To further optimize tuning performance, we can utilize caching mechanisms to avoid redundant computations. We could cache the tuning results in a input-to-kernel dictionary (e.g., input_kernel_dict). When processing inputs with matching config_key values, the cached kernel can be reused directly without re-tuning. The config_key is related with the input tensor’s characteristics, such as the shape, data type, etc. The setup of config_key is very flexible, users can customize it based on their own application. For instance, if the data type is fixed in users’ application, we could use the input tensor’s shape as the key, i.e., (m, n, k). To further reduce tuning overhead, we could consider using a simplified key like config_key = (power_of_2(m), power_of_2(n), power_of_2(k)), where m, n, and k are rounded up to the nearest power of 2. This simplification can significantly reduce the number of unique keys while still maintaining good performance in most cases.

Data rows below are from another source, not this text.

Computed values

| crystal | symmetry | system | functional | result | measured |
|---|---|---|---|---|---|
| HfZrTaO6 | P3m1 | +3.38% shear strain between [11-20] and [0001] | DFT-PBE | calculated band gap 0.00 eV | - |
| InGaN2 | Cm | +1% uniaxial strain along [010] | DFT (LDA) | calculated band gap 0.43 eV | In0.5Ga0.5N (alloy, wurtzite, P63mc): band gap = 1.75 eV (film, 295 K, optical absorption) |
| 3C-Ag | - | - | EAM (force field) | speed of sound (longitudinal, polycrystalline) 3.706 km/s; S-wave velocity of the polycrystalline material 1.687 km/s; Θ_D (elastic) 219.8 K | longitudinal speed of sound = 3.65 km/s (polycrystal, 295 K), transverse speed of sound = 1.61 km/s (isotropic), Debye temperature = 225 K (bulk) |
| PdNi2 | C2/c | - | DFT-PBEsol | shortest Ni–neighbor distance in the first coordination shell 2.501 Å; first-shell Ni bond distance (max.) 2.643 Å | - |
| Rb2Fe2ZnO4 | C2/c | - | DFT-r2SCAN | net spin moment 0.00 μB/atom | - |
| SnSe2 | - | freestanding sheet | PET-OMAD-S+D3(BJ) (machine-learned potential) | mean 2D Young's modulus 57.96 N/m | - |
| PbSnSSe | Pmm2 | - | DFT-PBE | a-axis lattice constant 4.256 Å; cell length b 6.037 Å; cell parameter along the c axis 4.300 Å; mass density 6.566 g cm⁻³; mean nearest-neighbour distance 2.901 Å; shortest Sn–neighbor distance in the first coordination shell 2.894 Å | - |
| PbBr2 | - | freestanding sheet | PET-OMAD-S (machine-learned potential) | frequency of the lowest Γ-point optical mode (negative values denote imaginary frequencies) 66.27 cm-1 | - |
| alpha-SnO | P4/nmm | +3.6% biaxial strain in the (001) plane | PBE+D3(BJ) | E(ε) − E(0) 21.40 meV atom⁻¹; average in-plane stress (tensile positive) 5.170 GPa | - |
| InGaAlP3 | P3m1 | -3% (0001) biaxial strain | PET-OMat-S (machine-learned potential) | E(ε) − E(0) 20.88 meV atom⁻¹; average in-plane stress (tensile positive) -5.130 GPa | - |
| Ge2Si | I-4m2 | -1% (001) biaxial strain | GLLB-SC | calculated band gap 0.76 eV | - |
| orthorhombic CuSe | - | +1.6% (001) biaxial strain | PET-OMAD-S (machine-learned potential) | V/N 19.4 Å³ per atom | unstrained CuSe (P63/mmc): volume = 19.31 Å³/atom (diffraction) |
| Sn3PtS8 | C2/m | - | DFT (LDA) | formation energy from the elements -0.55 eV per atom | - |
| RuSi | P213 | on the lattice of NiSi | DFT-PBE | mean nearest-neighbour distance 2.328 Å; average distance from the Ru site to its 7 nearest neighbors 2.424 Å | - |
| Hf2TiSe6 | P-3m1 | - | r2SCAN+rVV10 | V/N 24.2 Å³ per atom | - |
| InGaO3 | Cm | - | PET-OMat-S+D3(BJ) (machine-learned potential) | V/N 12.4 Å³ per atom | InGaO3 (P63/mmc): volume = 11.42 Å³/atom (diffraction) |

Simulation summary

| compound | space group | method | lattice vibrational free energy at 50 K [meV per atom] | lattice vibrational free energy at 100 K [meV per atom] | lattice vibrational free energy at 200 K [meV per atom] | lattice vibrational free energy at 298 K [meV per atom] | lattice vibrational free energy at 600 K [meV per atom] | lattice vibrational free energy at 1000 K [meV per atom] |
|---|---|---|---|---|---|---|---|---|
| ordered Cd0.8Zn0.2Te | R3m | r2SCAN+rVV10 | 17 | 9 | -22 | -65 | -240 | -533 |
| SZO (SrZrO3) | Pnma | DFT-r2SCAN | 56 | 54 | 42 | 23 | -76 | -263 |
| LaO(O2) | Cmcm | DFT-r2SCAN | 59 | 56 | 44 | 24 | -77 | -267 |
| Ga3AsTeSe2 | Cm | r2SCAN+rVV10 | 28 | 23 | 1 | -32 | -176 | -426 |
Simulation summary

Crystal; Symmetry; Method; Softest optical mode frequency at q = 0 (negative if unstable) [cm-1]
KNaZnS2; C2/c, no. 15; SevenNet-0 (machine-learned potential); 64.57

Simulation summary

## monoclinic PS2 (No. 4)
r2SCAN+D3(BJ) results
maximum zone-centre vibrational frequency of the computational cell: 496.1 cm-1

## tetragonal Cs2SiClBr5 (No. 107)
DD-r2SCANH results
theoretical smallest direct gap: 4.815 eV

## hexagonal Zr2S (No. 194)
PBEsol results
bulk modulus: 129 GPa

## tetragonal Ba5Bi2O2 (No. 123)
PBEsol results
VRH shear modulus G: 15.61 GPa
Young's modulus E in the Hill approximation: 41.38 GPa
single-crystal elastic constant C11: 55.74 GPa
single-crystal elastic constant C12: 45.52 GPa
single-crystal elastic constant C13: 21.44 GPa
single-crystal elastic constant C33: 68.09 GPa

## Ruddlesden-Popper Ba2SnO4
PBEsol0 results
theoretical energy gap: 5.35 eV

## In3AlN4 (Pm)
PBEsol results
lowest zone-center optical phonon frequency (negative if imaginary): 86.16 cm-1

## AgSbS (C2/m)
PBEsol results
bulk modulus: 40 GPa

## monoclinic Rb2Li2ThO4 (No. 12), +1.5% biaxial strain in the (010) plane
rMS-RPBEl results
remark: doubtful: the cell isn't fully relaxed
volume: 17.5 Å³/atom

## tetragonal Zr2Al3 (No. 83)
r2SCAN results
enthalpy of formation: -0.53 eV/atom
expt.: Zr2Al3 (orthorhombic Zr2Al3 type (oF40), Fdd2): formation enthalpy -298 kJ/mol (298 K, solution calorimetry in liquid Al)

## rhombohedral Si5CGe4 (No. 160), -3% uniaxial strain along [0001], other dimensions held
r2SCAN+SOC results
density of states within about 0.2 eV of the Fermi energy: 0.051 states/eV per atom

## orthorhombic InGaAl3As5 (No. 44)
LDA results
electron band mass: 0.08 mₑ

## hexagonal ordered Si0.5Ge0.5 (No. 186)
r2SCAN results
volume: 21.3 Å³/atom

## cubic MgHfIrRh (No. 216)
BEEF-vdW results
volume: 16.4 Å³/atom

## orthorhombic ordered Cs0.5Rb0.5Te (No. 26)
PET-OMAD-S+D3(BJ) (machine-learned potential) results
enthalpy of formation: -0.88 eV/atom

## MgHg2S3 (Imm2)
PET-OMat-S (machine-learned potential) results
bulk modulus: 51 GPa

## trigonal Mg2Al2Te4Se (No. 164), +1% uniaxial strain along [1-100], other dimensions held
r2SCAN+D3(BJ) results
elastic strain energy: 0.677 meV atom⁻¹
σ (uniaxial, tension positive): 0.761 GPa

## rhombohedral FrKCl2 (No. 166)
PBEsol results
remark: without LO-TO splitting
highest optical phonon frequency at Γ: 142 cm-1

## Rb2GaAlO4 (I-4)
r2SCAN results
density: 4.324 g/cm^3
mean NN distance: 2.058 Å
unit cell dimension a: 5.692 Å
unit cell dimension c: 7.864 Å
avg. NN distance at the Rb site (4 neighbors): 2.906 Å

## tetragonal NaAlSnTe4 (No. 82)
r2SCAN results
maximum zone-centre vibrational frequency of the computational cell: 325.5 cm-1

## orthorhombic Mg2AuGa3 (No. 25)
HSE06 results
remark: doubtful: the k-mesh, or the interpolation on it, may be too coarse
density of states within about 0.2 eV of the Fermi energy: 0.222 states/eV per atom

## hexagonal FeGe, -3.6% uniaxial strain along [1-100], other dimensions held
PBEsol+SOC results
net magnetic moment μ: 0.68 μB per atom
expt.: unstrained FeGe (B20, P213): saturation moment per atom 0.5 μB (bulk, field-saturated helimagnet)

## monoclinic Sn2Hg2STe2Se (No. 6)
r2SCAN+rVV10 results
volume: 27.0 Å³/atom

## In2Ga2S3Se (P3m1), at 3 GPa
PET-MAD-S 1.6+D3(BJ) (machine-learned potential) results
lowest zone-center optical phonon frequency (negative if imaginary): 29.66 cm-1

## trigonal ordered Mg0.125Zn0.875O (No. 156)
PBEsol+D3(BJ) results
remark: doubtful: it includes the strain energy of another functional's geometry
enthalpy of formation: -1.61 eV/atom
Calculated properties

TiMnSi2(1 0 0) slab in Pmn21, t_film = 3.8 Å by DFT (PBEsol) -> density of states N(E) averaged over approximately E_F ± 0.2 eV 1.017 states/eV per atom, near-E_F spin polarization 4.61 %, highest spin magnetic moment among all atomic sites 2.015 μB
Sc2YN3 in I4/mmm, (110) surface, 9.3 Å film by DFT (PBEsol) -> mean nearest-neighbour (NN) spacing 2.209 Å, height difference between the highest and lowest nuclei in the film 7.130 Å, shortest nearest-neighbor distance 2.148 Å
hexagonal LiO in P63/mmc by MACE-MPA-0 (machine-learned potential) -> mean atomic volume 8.7 Å3/atom [expt.: volume = 8.37 Å³/atom (diffraction)]
CaPbHfTiO6 in Pm by mBJ (remark: doubtful) -> effective mass of electrons 1.51 m₀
First-principles data

C impurity at the bcc Mo Σ7 (321)[-111] symmetric tilt GB, one solute atom per 0.93 nm²; RPBE (remark: only its sign in r2SCAN was checked against measurements); ΔW_sep per solute atom (Rice-Wang), solute at the most stable site of either fracture surface, negative for embrittlement 0.17 eV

However, it’s important to validate that this approximation doesn’t negatively impact performance for your specific use case.

config_key = (m, n, k)
if config_key in input_kernel_dict:
    compiled_gemm = input_kernel_dict[config_key]
else:
    compiled_gemm = autotune_gemm(...)
    input_kernel_dict[config_key] = compiled_gemm
# launch gemm kernel
compiled_gemm(a_tensor, b_tensor, c_tensor, stream)

By following the methods above, you can customize your own auto-tuner to find the optimal GEMM kernel configuration for specific matrix dimensions and data types, significantly improving computational performance for models.